As the "dynamic" name implies, the Dynamic Page Cache caches as much as the full page response as it can and creates placeholders for things that are too dynamic to cache and fills them in later. This alone makes it incredibly useful, and in many cases, this module creates a cache entry for a page that's nearly as complete as the entire page response. But there's also another subtle advantage which is of special interest to 404 pages: The same cached response can be used for multiple different unique URLs.
To illustrate how this works, understand that all caches use an ID that uniquely identifies that cache entry. This ID is used to lookup cache entries to see if there is a cache hit. Most traditional page caches like Drupal's Internal Page Cache and Varnish use the complete URL of the requested page as this cache ID. There's really not much else they can use, as they have to make a decision about what cache entry to look for based entirely on the request data. These caches assume that each unique URL produces a different output, so a request for https://sample.com/some-fake-page and https://sample.com/some-other-fake-page are treated as unique cache entries, even if their output is identical. These caches are just not intelligent enough to know that these two requests result in the same output.
However, instead of using the URL of the request as the cache ID, Dynamic Page Cache uses a combination of all cache contexts for that page. In Drupal terminology, cache contexts indicate the parameters by which the content of a page varies. For example, a page with the "user.roles:authenticated" cache context indicates that some content of that page will be different depending on if the user is logged in or not.
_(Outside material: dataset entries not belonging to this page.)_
Q: What does HISS give for amorphous indium gallium zinc oxide (In:Ga:Zn = 4:2:3 in atomic ratio) with interstitial oxygen (peroxo species when q = 0, r(O–In) = 2.11, 2.29 Å and, for the partner atom, r(O′–In) = 2.17, 2.21 Å) (remark: a learned potential made the glass; not checked against measurements, and a related check on crystals missed; a single hole may be bound too weakly; one site in one model)?
A: The effective U of the defect is -0.44 eV.

Task: estimate the DFT-HSE06 result for an O2 molecule at an interstitial site in amorphous InGaZnO with an In:Ga:Zn ratio of 5:1:3 (at a site beside a void where it rests at charge 0 as a triplet O2 molecule, with O bonded to Zn at 2.40 Å, In at 2.62 Å, and O bonded to no metal) (remark: a learned potential made the glass; not checked against measurements, and a related check on crystals missed; one site in one model).
Answer: effective U of the defect 0.09 eV

Task: estimate the DFT-HSE06 result for a Si dangling bond (backed by three Si, a centre of the Pb family) near the interface of SiO2/Si(001) interface (located in Si, interface 1 at a distance of 1.0 Å) (remark: one site in one model; this method failed its lab check).
Answer: spacing of the (q/q−1) and (q+1/q) charge transition levels, U_eff = ε(q/q−1) − ε(q+1/q), at q = 0 1.08 eV

Q: What does DFT-r2SCAN give for N on O's site in amorphous InGaZnO4 (mean over sites) (remark: a learned potential made the glass; not checked against measurements, and a related check on crystals missed; a single hole may be bound too weakly)?
A: The effective U of the defect is 0.43 eV.

Q: What does TASK give for an O vacancy near the interface of SiO2 on 4H-SiC(1-100) (4.6 Å into the amorphous SiO2 from interface 2, at a site bonded to 2 Si) (remark: one site in one model; the same calculation in HSE06 missed its lab check)?
A: The spacing of the (q/q−1) and (q+1/q) charge transition levels, U_eff = ε(q/q−1) − ε(q+1/q), at q = 0 is 1.48 eV and the spacing of the (q/q−1) and (q+1/q) charge transition levels, U_eff = ε(q/q−1) − ε(q+1/q), at q = -1 is 0.45 eV.

Q: What does DFT-r2SCAN give for amorphous indium gallium zinc oxide (In:Ga:Zn = 1:4:1 in atomic ratio) with interstitial oxygen (site giving a peroxo group in the 0 state, bound through one O to two In at 2.19 and 2.19 Å and through the other to Ga at 1.87 Å and In at 2.27 Å) (remark: a learned potential made the glass; not checked against measurements, and a related check on crystals missed; a single hole may be bound too weakly; one site in one model; includes a lasting rearrangement of the glass; a lower form of another sort isn't counted)?
A: The effective U of the defect is -0.56 eV.

Q: What does DD-PBE0 give for an interstitial O2 molecule in amorphous In-Ga-Zn oxide (In:Ga:Zn = 2:3:1) (at a site beside a void where it rests at charge 0 as a triplet O2 molecule, with O bonded to no metal, and O bonded to no metal) (remark: a learned potential made the glass; not checked against measurements, and a related check on crystals missed; one site in one model; includes a lasting rearrangement of the glass)?
A: The effective U of the defect is -0.03 eV.

Q: What does DD-PBE0 give for oxygen interstitial (O_i) in amorphous In-Zn oxide with In:Zn = 1:2 (at a site where it rests at charge 0 as a peroxide ion, with O bonded to Zn at 2.00 Å, Zn at 2.07 Å, In at 2.24 Å, and O bonded to In at 2.19 Å, In at 2.51 Å) (remark: a learned potential made the glass; not checked against measurements, and a related check on crystals missed; a single hole may be bound too weakly; one site in one model; a lower form of another sort isn't counted)?
A: The effective U of the defect is -1.48 eV.

Q: What does DD-PBE0 give for N_O in amorphous In-Ga-Zn-O (In:Ga:Zn = 1:1:2) (on the oxygen site formerly bound to indium at 2.04 and 2.17 Å and to zinc at 2.07 and 2.10 Å) (remark: a learned potential made the glass; not checked against measurements, and a related check on crystals missed; a single hole may be bound too weakly; one site in one model)?
A: The effective U of the defect is -0.36 eV.

Task: estimate the HSE06 (relaxed in HSE06) result for the N-for-O substitution in amorphous In-Ga oxide with 1 In to every 1 Ga (O site with initial bond lengths O–Ga = 1.89, 1.92, 2.20 Å and O–In = 2.16 Å) (remark: a learned potential made the glass; not checked against measurements, and a related check on crystals missed; one site in one model; includes a lasting rearrangement of the glass).
Answer: effective U of the defect -0.36 eV

Task: estimate the DFT-HSE06 result for a Si dangling bond (backed by two Si and one Ge, a model of the Pb1 centre) near the interface of SiO2 on Si0.75Ge0.25(001) pseudomorphic to Si (located in Si0.75Ge0.25, interface 1 at a distance of 1.0 Å) (remark: one site in one model; this method failed its lab check on Si and SiC).
Answer: spacing of the (q/q−1) and (q+1/q) charge transition levels, U_eff = ε(q/q−1) − ε(q+1/q), at q = 0 0.91 eV

Q: What does DFT-r2SCAN give for an O-O dimer formed by self-trapped holes (peroxide, defect charge +2) in an amorphous oxide with cation ratio In:Ga:Zn = 1:2:1 (located within a few Å of an O atom contributing to the VBM, whose bonds were originally 1.78 Å to Ga, 1.96 Å to Zn and 2.02 Å to In) (remark: a learned potential made the glass; not checked against measurements, and a related check on crystals missed; a single hole may be bound too weakly; one site in one model; includes a lasting rearrangement of the glass)?
A: The effective U of the defect is -0.35 eV.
First-principles data

| Crystal | Symmetry | Theory | Result | observed |
|---|---|---|---|---|
| Cu<sub>7</sub>Zn<sub>9</sub> | Pm-3m | r2SCAN | density 8.51 g/cm^3; signed distance to the hull of all other phases (positive above) 25 meV/atom; cohesive energy 2.63 eV atom⁻¹; Fermi-level density of states 0.21 per eV per atom | - |
| BaLaGaO4 | P212121 | r2SCAN | density 6.33 g/cm^3; signed distance to the hull of all other phases (positive above) -19 meV/atom; cohesive energy 5.87 eV atom⁻¹ | - |
| Ho<sub>2</sub>Co<sub>3</sub>Ga<sub>5</sub> | Ibam | r2SCAN | density 8.90 g/cm^3; signed distance to the hull of all other phases (positive above) 27 meV/atom; Fermi-level density of states 0.37 per eV per atom | - |
| MgNi4O8 | Imm2 | r²SCAN+U | density 4.88 g/cm^3; signed distance to the hull of all other phases (positive above) 89 meV/atom | - |
| In<sub>5</sub>Te | P-1 | r²SCAN+rVV10 | density 7.05 g/cm^3; cohesive energy 2.73 eV atom⁻¹; Fermi-level density of states 0.35 per eV per atom | - |
| TaRh<sub>2</sub> | Pnma | r2SCAN | density 14.17 g/cm^3; signed distance to the hull of all other phases (positive above) 12 meV/atom; cohesive energy 6.90 eV atom⁻¹; Fermi-level density of states 0.42 per eV per atom | - |
| Cu<sub>7</sub>Mn<sub>11</sub>O<sub>24</sub> | P1 | r²SCAN+U | density 5.42 g/cm^3; signed distance to the hull of all other phases (positive above) 24 meV/atom; Fermi-level density of states 0.06 per eV per atom | - |
| In<sub>3</sub>Se<sub>2</sub> | R-3m | r²SCAN+rVV10 | density 6.11 g/cm^3; signed distance to the hull of all other phases (positive above) 134 meV/atom; cohesive energy 3.06 eV atom⁻¹; Fermi-level density of states 0.33 per eV per atom | - |
| CdO | Fm-3m | r2SCAN | density 8.18 g/cm^3; signed distance to the hull of all other phases (positive above) -339 meV/atom; cohesive energy 3.21 eV atom⁻¹ | density 8.1 g/cm³ (298 K), cohesive energy 3.2 eV per atom (rocksalt) |
| Ag2ZnBr2Cl2 | Pmn21 | r²SCAN+rVV10 | density 4.68 g/cm^3; signed distance to the hull of all other phases (positive above) 54 meV/atom; cohesive energy 2.75 eV atom⁻¹ | - |
| Al<sub>4</sub>SiO<sub>7</sub> | Pmn2<sub>1</sub> | r2SCAN | density 2.62 g/cm^3; signed distance to the hull of all other phases (positive above) 300 meV/atom; cohesive energy 6.08 eV atom⁻¹ | - |
| Sr3Fe3TaSi2O14 | P321 | r²SCAN+U | density 4.79 g/cm^3; signed distance to the hull of all other phases (positive above) 10 meV/atom | - |
| BiCd4O(BO3)3 | Cm | r2SCAN | density 6.42 g/cm^3; signed distance to the hull of all other phases (positive above) 3 meV/atom; cohesive energy 4.84 eV atom⁻¹ | - |
| Al2Si2O7 | C2/c | r2SCAN | density 3.19 g/cm^3; signed distance to the hull of all other phases (positive above) 8 meV/atom; cohesive energy 6.44 eV atom⁻¹ | Al2Si2O7 (metakaolinite): density 2.6 g/cm³ (298 K) |
| Ag<sub>3</sub>Bi<sub>4</sub>O<sub>12</sub> | Im-3 | r²SCAN+rVV10 | density 8.16 g/cm^3; signed distance to the hull of all other phases (positive above) 43 meV/atom; cohesive energy 3.60 eV atom⁻¹; Fermi-level density of states 0.25 per eV per atom | - |
| Ti<sub>2</sub>NbSn | Cmcm | r2SCAN | density 7.09 g/cm^3; signed distance to the hull of all other phases (positive above) -52 meV/atom; cohesive energy 5.10 eV atom⁻¹; Fermi-level density of states 0.88 per eV per atom | - |
| Er<sub>2</sub>Sc<sub>3</sub>S<sub>6</sub> | C2/m | r2SCAN | density 4.93 g/cm^3; signed distance to the hull of all other phases (positive above) -2 meV/atom; Fermi-level density of states 0.42 per eV per atom | - |
| ScOsGe | P-62m | r2SCAN | density 10.61 g/cm^3; signed distance to the hull of all other phases (positive above) -60 meV/atom; cohesive energy 6.04 eV atom⁻¹; Fermi-level density of states 0.25 per eV per atom | - |
| Fe3B4 | Immm | r2SCAN | density 6.46 g/cm^3; signed distance to the hull of all other phases (positive above) 72 meV/atom; cohesive energy 5.69 eV atom⁻¹; Fermi-level density of states 0.26 per eV per atom | - |
| WMn<sub>2</sub>B<sub>4</sub> | Immm | r2SCAN | density 9.37 g/cm^3; signed distance to the hull of all other phases (positive above) 37 meV/atom; cohesive energy 5.99 eV atom⁻¹; Fermi-level density of states 0.29 per eV per atom | - |
| Li<sub>2</sub>Sr<sub>2</sub>Ge<sub>3</sub> | Cmcm | r²SCAN+rVV10 | density 4.18 g/cm^3; signed distance to the hull of all other phases (positive above) 16 meV/atom; cohesive energy 3.35 eV atom⁻¹; Fermi-level density of states 0.39 per eV per atom | - |
| CuBe<sub>2</sub>GaTe<sub>4</sub> | I-42m | r²SCAN+rVV10 | density 5.58 g/cm^3; signed distance to the hull of all other phases (positive above) 18 meV/atom; cohesive energy 3.49 eV atom⁻¹ | - |
| LiCaZn | C2/m | r2SCAN | density 2.67 g/cm^3; signed distance to the hull of all other phases (positive above) 18 meV/atom; cohesive energy 1.86 eV atom⁻¹; Fermi-level density of states 0.67 per eV per atom | - |
| CaAu3In3 | Pmmn | r2SCAN | density 10.12 g/cm^3; signed distance to the hull of all other phases (positive above) 9 meV/atom; cohesive energy 3.31 eV atom⁻¹; Fermi-level density of states 0.32 per eV per atom | - |
| CuMg<sub>2</sub>InS<sub>4</sub> | I-42m | r²SCAN+rVV10 | density 3.40 g/cm^3; signed distance to the hull of all other phases (positive above) 44 meV/atom; cohesive energy 3.96 eV atom⁻¹ | - |
| Cu<sub>3</sub>In<sub>3</sub>O<sub>8</sub> | P-1 | r²SCAN+rVV10 | density 6.30 g/cm^3; signed distance to the hull of all other phases (positive above) 222 meV/atom; cohesive energy 4.23 eV atom⁻¹ | - |
| HfGeO4 | I41/a | PBEsol | density 8.48 g/cm^3; signed distance to the hull of all other phases (positive above) -11 meV/atom | - |
| HgPt<sub>2</sub>S<sub>3</sub> | P-3m1 | r2SCAN | density 9.80 g/cm^3; signed distance to the hull of all other phases (positive above) -1 meV/atom; cohesive energy 3.89 eV atom⁻¹; Fermi-level density of states 0.10 per eV per atom | - |
| ordered Mg<sub>0.75</sub>Cd<sub>0.25</sub>Se | P-43m | r²SCAN+rVV10 | density 3.91 g/cm^3; signed distance to the hull of all other phases (positive above) 19 meV/atom; cohesive energy 3.47 eV atom⁻¹ | - |
| ScCuIn2 | I4/mmm | r2SCAN | density 7.24 g/cm^3; signed distance to the hull of all other phases (positive above) 11 meV/atom; cohesive energy 3.56 eV atom⁻¹; Fermi-level density of states 0.29 per eV per atom | - |
| LiCdBO<sub>3</sub> | P-1 | rev-vdW-DF2 | density 4.44 g/cm^3; signed distance to the hull of all other phases (positive above) -8 meV/atom | density 4.5 g/cm³ (α, triclinic) |
| Fe6Ga | R-3m | r2SCAN | density 8.07 g/cm^3; signed distance to the hull of all other phases (positive above) 5 meV/atom; cohesive energy 4.47 eV atom⁻¹; Fermi-level density of states 0.44 per eV per atom | - |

As such, the Dynamic Page Cache module would create a unique cache entry for logged in and logged out users.
While there is a cache context for "url" (which would cause every cache entry to be vary based on the URL, just like the Internal Page Cache module), many pages do not require it.
Dynamic Page Cache & 404 Pages
The power of Dynamic Page Cache is that it lets developers get much more granular and specific in determining the uniqueness of a pages output via these cache contexts. As it turns out, for most pages on your Drupal site, the route and route parameters (via the "route" context) are the primary indicator of page uniqueness, not the URL.
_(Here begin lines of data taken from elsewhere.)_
[GGA-PBEsol] Pb2TiSnO6 [P4/mmm], at 15 GPa: ΔV/V0 = -6.996 %
[PBE+D3(BJ)] CdCaAsI [Pmm2], pressure: 1 GPa (remark: doubtful): direction-averaged hole mass mh (harmonic mean) = 2.045 m0
[LDA] Bi2SbGaTe6 [Cm], +1% biaxial strain in the (100) plane (remark: doubtful): mean density of states in a window of roughly ±0.2 eV centred on EF = 0.131 states/eV per atom
[r²SCAN] iron(III) sulfide (Fe2S3) [R-3c]: mean atomic volume = 13.8 Å^3/atom
[MACE-MPA-0 (machine-learned potential)] cerium monoxide (CeO) [Fm-3m]: bulk modulus B0 = 183 GPa
[HSE06] lanthanum silver oxysulfide (LaAgOS) [P3m1]: calculated bandgap energy = 1.11 eV
[r²SCAN] Ga2NAs [Pmn21]: mean atomic volume = 16.3 Å^3/atom
[GGA-PBEsol] In5N2As3 [C2], ε_biax = -1.5% in the (001) plane, all other strains zero: E_strain = 5.731 meV per atom, average in-plane stress (tensile positive) = -2.825 GPa
[SevenNet-l3i5 (machine-learned potential)] NbTaN2 [P-6m2], ordering with P-6m2 symmetry, 62% of pairs unlike: ΔE relative to the P-6m2 ordered structure (25% unlike pairs) = -1.948 meV per atom
[GGA-PBEsol] β-magnesium hydride [Pa-3]: calculated density = 1.599 g/cm3, mean NN distance = 1.956 Å, a-axis length = 4.782 Å, minimum Mg–neighbor distance d_min = 1.956 Å [experiment: MgH2 (tetragonal, P42/mnm): density 1.45 g/cm³ (298 K)]
[r²SCAN] Cu3Ir [Cmmm], pressure: 12 GPa: distance from iridium to the furthest atom in its first coordination sphere = 2.652 Å, ΔV/V0 = -5.177 %
[PET-MAD-S 1.6 (machine-learned potential)] Al2Ni [P-3m1], uniaxial strain ε = -2.4% along [0001]: mean atomic volume = 13.3 Å^3/atom
[r²SCAN] Re4Y2SiGeC2 [Amm2], pressure: 12 GPa: mean density of states in a window of roughly ±0.2 eV centred on EF = 0.446 states/eV per atom
[GGA-PBE] Bi3SbPO4Cl [Cm], ε_biax = +2.4% in the (001) plane, all other strains zero: E_strain = 6.959 meV per atom, average in-plane stress (tensile positive) = 2.537 GPa
[GGA-PBE] V2ScK2CsO8 [P-3m1], uniaxial strain ε = -2% along [11-20]: calculated bandgap energy = 3.06 eV
[LDA] 4H-ZnS [P63mc], started as P63mc (remark: doubtful: it includes the strain energy of another functional's geometry): ΔE relative to Cm = 0.39 meV per atom
[SevenNet-l3i5 (machine-learned potential)] Al2TaTi [Pmmm]: bulk modulus B0 = 135 GPa
[GGA-PBE] Ga3LaB4O12 [R32], in the LaSc3B4O12 lattice: calculated Eg (direct) = 3.271 eV
[GGA-PBEsol] silicon disulfide (SiS2) [P3221]: calculated bandgap energy = 2.21 eV
[r²SCAN] VTaO5 [Cmcm], pressure: 6 GPa: calculated bandgap energy = 1.59 eV
[vdW-DF] fcc palladium: bulk modulus B0 = 130 GPa [experiment: bulk modulus 181 GPa (fcc, 298 K)]
[GGA-PBE] W3VSi8 [Immm] (remark: doubtful: the average over energy may be far from the value at the Fermi level itself, and can even change the other way): mean density of states in a window of roughly ±0.4 eV centred on EF = 0.250 states/eV per atom
[rev-vdW-DF2] Mo2SSeTe2 [P3m1]: mean atomic volume = 22.0 Å^3/atom
[PET-OMat-S (machine-learned potential)] Sn2GeSi5 [R3m], (100) biaxial strain, ε = -1%: mean atomic volume = 24.1 Å^3/atom
[revPBE+D3] BaAl2B2O7 [R32], +3% biaxial strain in the (0001) plane, other dimensions held: calculated bandgap energy = 4.77 eV [experiment: unstrained BaAl2B2O7 (R32): optical gap 6.19 eV]
[GGA-PBEsol] VAlGe2 [R3m] (remark: doubtful): mean density of states in a window of roughly ±0.2 eV centred on EF = 0.672 states/eV per atom
[rVV10] Mo3WO12 [Pm], (001) biaxial strain, ε = -2.4%: a-axis length = 3.813 Å, unit-cell edge length b = 3.641 Å, c = 14.74 Å, calculated density = 5.385 g/cm3, mean NN distance = 1.779 Å, shortest bond length from W to its first coordination sphere = 1.709 Å
[GGA-PBE] Sn2Ni3Cu2 [Cm], (100) biaxial strain, ε = +2.4%: distance from tin to the furthest atom in its first coordination sphere = 3.055 Å, out-of-plane strain normal to (100) = -4.470 %
[r2SCAN+rVV10] TaBiSr2O6 [P4/mmm]: mean density of states in a window of roughly ±0.2 eV centred on EF = 0.097 states/eV per atom
[GGA-PBE] Co10TiCa [P6/mmm], (0001) biaxial strain, ε = -3% (remark: doubtful): mean density of states in a window of roughly ±0.4 eV centred on EF = 1.347 states/eV per atom, spin polarization around the Fermi energy = -64.15 %, maximum site-projected spin moment = 1.545 μB, E_strain = 21.87 meV per atom, average in-plane stress (tensile positive) = -9.528 GPa
[SevenNet-l3i5+D3(BJ) (machine-learned potential)] Cr2CuAgO4 [C2/m], under +6.75% shear between [100] and [010]: E_strain = 3.162 meV per atom, shear stress = 1.307 GPa
[GGA-PBEsol] Al2AsSb [Pmn21], -4.5% uniaxial strain along [010]: E_strain = 16.18 meV per atom, uniaxial stress (tension positive) = -4.500 GPa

Consider how 404 page responses are delivered by Drupal. A site admin configures what page on your site to display when it can't find any real page that matches the request. Many site admins will create a basic page node and use that as the 404 page. Drupal ultimately resolves this path down to its route and route parameters, which in this example may be "entity.node.canonical" with a parameter of "123" for the node ID. This will always be the same for every 404 path on your site. Requests to your site for "/fake-page-1" and "/fake-page-2" both resolve to that same route.
While traditional page caches always result in cache misses for "/fake-page-2" even if there's a cache entry for "/fake-page-1", Dynamic Page Cache knows that both of these requests resolve to the same route and both of these requests use the same cache ID, so it can re-use the cache entry for both requests. This has huge implications for performance of serving 404 pages since Drupal can skip so much of the rendering process when delivering that second response for "/fake-page-2".
Another example to illustrate this: Imagine you have a "/contact" page on your site. Traditional page caches cannot use the same cache entry for requests for "/contact" and "/contact?test=123" because they assume that the query parameter varies the output. But unless your "/contact" page tells Drupal that it should use the "url.query_args" cache context, Dynamic Page Cache doesn't care about that useless query parameter and will use the same cache entries for both requests.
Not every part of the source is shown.